Task details: In the listing that follows, locate the line containing "MgTa₂O₆ (magnesium tantalate);" and the line containing "La₂Po₂O₇; Fd3̄m, cubic;". Retype exactly those two lines and every line between them, and nothing more.

Stored data:

Formula; Space group; System; Method; Remark; Result; expt.
AgSO4; Pnma; -; DFT-HSE06; -; theoretical Eg^dir 1.80 eV; -
MgTa₂O₆ (magnesium tantalate); P312, trigonal; -; DFT-HSE06; -; theoretical bandgap 4.97 eV; MgTa2O6 (P42/mnm): band gap 4.28 eV (absorption edge in optical transmission)
Tb6PtBr10; P-1; -; r2SCAN+rVV10; -; "calculated density 6.11 g/cm3; energy above the convex hull of competing phases -15 meV per atom"; -
KNaLa₂O₄; Pmma, orthorhombic; -; DFT-r2SCAN; -; net magnetization 0.00 Bohr magnetons per atom; -
La₂Po₂O₇; Fd3̄m, cubic; -; DFT-r2SCAN; -; theoretical bandgap 2.15 eV; -
La₃Ga₂Se₇; P2₁, monoclinic; (101)-oriented surface, slab: large; the study of adsorption in HSE06 (starting from r2SCAN+rVV10's structures); -; HSE06 adsorption energy of CO -0.38 eV; -
LiTlCa₂O₄; I4/mmm, tetragonal; -; r2SCAN+rVV10; -; "shear elastic modulus 68 GPa; elastic modulus 168 GPa"; -
Zr₃₀Ag₅In₁₂Ga; I422, tetragonal; -; DFT-PBEsol; -; cell volume per atom 21.3 A^3/atom; -
SrGe(BO3)2; R-3; -; r2SCAN+rVV10; -; "shear elastic modulus 64 GPa; elastic modulus 166 GPa"; -
MoIn₂₆P₂₆Cl; R3m, rhombohedral; -; r2SCAN+rVV10; -; "calculated density 4.71 g/cm3; energy above the convex hull of competing phases 93 meV per atom; cohesive energy 3.42 eV atom⁻¹; DOS at EF 0.06 per eV per atom"; -
IrPt₄Cu₉Ga₂; P4/mmm, tetragonal; -; r2SCAN+rVV10; -; cell volume per atom 12.9 A^3/atom; -
HfRe; Pm3̄m, cubic; -; DFT-PBEsol; -; formation energy per atom -0.28 eV atom⁻¹; -
Li₁₆Zn₈Al₁₆Se₃₇S₂; P1, triclinic; -; r2SCAN+rVV10; -; bulk modulus B0 42 GPa; -
KSc₂₄Te₂₇; P6̄2m, hexagonal; -; r2SCAN+rVV10; -; cell volume per atom 27.6 A^3/atom; -
Zn₇Be₂₄GeTe₃₂; R3m, rhombohedral; -; r2SCANh; -; cell volume per atom 24.1 A^3/atom; -
Ta₅ReSi₂; P4̄m2, tetragonal; -; DFT-r2SCAN; -; bulk modulus B0 234 GPa; -
RbBa₂AgHg₂Se₂S₂F₂; C2/m, monoclinic; (010)-oriented surface; DFT-r2SCAN; -; valence band maximum below the vacuum level 2.86 eV; -
TaNi₆Te₂; Cmmm, orthorhombic; -; DFT-r2SCAN; -; bulk modulus B0 116 GPa; -
BiIn3Te2; I4/mmm; -; r2SCAN+rVV10; -; net magnetization 0.00 Bohr magnetons per atom; -
Hf₁₀AuC₈S₃; C2/m, monoclinic; (001)-oriented surface; DFT-r2SCAN; -; surface energy per unit area 0.20 J/m2; -
TiCoNiAl; F4̄3m, cubic; -; DFT-r2SCAN; -; theoretical bandgap 0.00 eV; -
Mg₁₀Sb₂Te₇; C2, monoclinic; -; DFT-HSE06; -; "theoretical Eg^dir 2.56 eV; theoretical band gap with SOC 2.42 eV"; -
RuO₄ (ruthenium tetroxide); C2/c, monoclinic; -; evGW0 from r2SCAN; -; minimum vertical QP gap in eigenvalue-only self-consistent GW with fixed W (evGW0) 5.36 eV; -
h-yttrium indium oxide; -; -; DFT-HSE06; -; "theoretical Eg^dir 3.87 eV; theoretical band gap with SOC 3.57 eV"; band gap 3.8 eV (powder, diffuse reflectance edge)
Fe(NO₃)F; Pna2₁, orthorhombic; -; r2SCAN+U+rVV10; -; formation energy per atom -1.04 eV atom⁻¹; -
Li₆BaCd₂O₆; R3̄, rhombohedral; -; DFT-PBEsol; -; "calculated density 4.97 g/cm3; energy above the convex hull of competing phases 75 meV per atom"; -
Nd₃Ni₇B₂; P6₃/mmc, hexagonal; -; DFT-r2SCAN; -; "calculated density 8.67 g/cm3; energy above the convex hull of competing phases 18 meV per atom; DOS at EF 0.45 per eV per atom"; -
LaYSeS; R3m; -; DFT-PBEsol; -; net magnetization 0.00 Bohr magnetons per atom; -
Co₂Ir₃; C2/m, monoclinic; -; DFT-r2SCAN; -; "calculated density 17.80 g/cm3; energy above the convex hull of competing phases 45 meV per atom; cohesive energy 6.12 eV atom⁻¹; DOS at EF 1.09 per eV per atom"; -
Sc2Hf3GeSe10; P-1; -; DFT-r2SCAN; -; "shear elastic modulus 25 GPa; elastic modulus 61 GPa"; -
NbW₂Se₂S₃Cl; Pm, monoclinic; -; the study of doping limits (r2SCAN+rVV10, against HSE06's band edges); -; "Fermi-level limit for hole doping, measured upward from the top of the valence band -0.70 eV; n-type doping limit below the conduction band minimum 1.27 eV"; -
SrDy₃Si₄; P2₁/m, monoclinic; element: Si, temperature: 1200, vacancies: 2; PET-OMat, by classical dynamics; perhaps an upper limit; log₁₀ Dtr of Si (or upper bound) at 1200 K for a vacancy fraction of 2% on its sublattice (universal-potential MD) -8.05 cm²/s; -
DFT results

BaSi (Cmcm) / optB88-vdW (remark: doubtful) / mean Fermi speed: 3.040 10⁵ m/s
HfZrN₂ (P-6m2, #187), uniaxially strained by +3.6% along [0001], zero transverse strain / vdW-DF-C09 (remark: doubtful) / mean Fermi speed: 5.602 10⁵ m/s
B2 CoFe (Pm-3m, #221) / DFT-PBEsol / mean Fermi speed: 4.009 10⁵ m/s / near-EF spin polarization: -55.24 % / largest local spin magnetic moment μ_spin: 2.766 μ_B / energy difference ΔE with respect to the P2/c phase: -58.59 meV atom⁻¹; vs expt.: ordered moment = 3 μB (B2, for Fe, ordered alloy, approximate value, polarised neutron diffraction)
dhcp silver, input structure in space group P63/mmc / PBE+D3(BJ) (remark: doubtful) / mean Fermi speed: 13.70 10⁵ m/s
hcp lanthanum (P6₃/mmc, #194) / AM05 / mean Fermi speed: 3.493 10⁵ m/s
tantalum nitride (P6₃mc, #186) / DFT-PBE (remark: doubtful) / mean Fermi speed: 2.723 10⁵ m/s
TiWN₂ (P-6m2, #187), (0001) in-plane biaxial strain of +2%, no out-of-plane cell relaxation / DFT (r2SCAN) / mean Fermi speed: 2.584 10⁵ m/s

Your solution:
MgTa₂O₆ (magnesium tantalate); P312, trigonal; -; DFT-HSE06; -; theoretical bandgap 4.97 eV; MgTa2O6 (P42/mnm): band gap 4.28 eV (absorption edge in optical transmission)
Tb6PtBr10; P-1; -; r2SCAN+rVV10; -; "calculated density 6.11 g/cm3; energy above the convex hull of competing phases -15 meV per atom"; -
KNaLa₂O₄; Pmma, orthorhombic; -; DFT-r2SCAN; -; net magnetization 0.00 Bohr magnetons per atom; -
La₂Po₂O₇; Fd3̄m, cubic; -; DFT-r2SCAN; -; theoretical bandgap 2.15 eV; -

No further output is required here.